On his own blog he says [scroll down to wed 15 jun 2005]:

So I have decided to do something very presumptuous, and have reached into the recent literary past in order to turn one of its pillars into my ideal blogger. He doesn’t link to things. He doesn’t tell you about his day—or if he does, it’s not an account of his day that would be recognizable to anyone else who was around. He’s not trying to impress anyone. He has no interest in convincing you through argument. Often his entries completely lose any diaristic quality and become a rehearsal space; we get to see him testing out scenes and sentences, sometimes for possible inclusion in longer work, sometimes for their own sake. Its final sentence, which will not appear online for a long time, is Auch du hast Waffen—you too have weapons. That is the overall dramatic arc: the author’s sustained attempt to master a frightening world by rendering it into language. It is white-hot.

Meet Franz Kafka’s blog. It will be there when you need it.

And the top post at the moment reads as follows:

Today, for instance, I was rude three times, once to a conductor, once to someone introduced to me—so there were only 2, but they pain me like a stomachache. Coming from anyone else it would have been rude; how much more so coming from me. So I went outside myself, struggled in the air, in the fog and the irritation that no one had noticed that even with my companions I had committed the rudeness as a rudeness, that I had to commit it, had to carry the true expression, the responsibility; but the worst was when one of my acquaintances took the rudeness not as a sign of character but as character itself, drew my attention to the rudeness and admired it. Why do I not stay within myself? Though now I say to myself: look, the world lets you strike it, the conductor and the man you were introduced to kept calm, the latter even said goodbye as you went off. But that means nothing. You can achieve nothing when you fail yourself, but what else do you miss in your own circle? To this speech I answer only: even I would rather suffer blows inside the circle than strike blows myself outside of it, but where the hell is this circle—for a while, yes, I saw it lying on the earth, as if squirted out with chalk, but now it just hangs like this around me, it doesn’t even hang at all.

(Via wood s lot.)

Comments

  1. I never cease to be amazed at the wonderfully creative uses to which the Internet is being put.

  2. happy berber says

    Several months ago I came across this livejournal which appears to be the same idea with Fernando Pessoa’s The Book of Disquiet, although whoever it was doing it gave up (presumably from lack of interest) after a bit over a month.
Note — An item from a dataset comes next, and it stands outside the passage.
Neural-network predictions for known or invented materials

trigonal BiGaAg2O4 (P-3m1) by ML-r2SCAN → directionally averaged lattice thermal conductivity κl at 300 K for a monoisotopic composition (Peierls–Boltzmann equation, r2SCAN) 4.9 W/m·K
LaScO3/PbSn0.25Zr0.75O3 on KTa0.25Sb0.75O3(001) by an ML model of a dielectric-dependent hybrid+SOC (remark: this method failed a lab check) → valence band step from PbZr0.75Sn0.25O3 to LaScO3 -0.66 eV
triclinic Mo3Zn2CaO9F6 (P-1) by ML-r2SCANh → high-frequency relative permittivity 3.09
triclinic Cd4Mg8Se9S3 (P-1) by ML-r2SCAN → effective mass of electrons 0.226 m_e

  3. Thanks, LH, for the great link.
    This book by Pessoa, one of my favourite authors, is terrific as well. One should only read it in a slow pace, otherwise it is hard to digest.
    I remember that the renowned Dutch translator of Pessoa’s work wrote a couple of polemics about the poor translation of Pessoa’s poems into English by Edwin Honig. Is this criticism known with you?

  4. No, but I’d like to read it.

  5. Brilliant! Thanks for the link!

  6. Another internet project that seems no longer to be with us…

  7. I have replaced the dead links with archived versions, and I am unspeakably impressed that Metameat, which started in 2000, is still with us in the year 2020. Chapeau, Paul!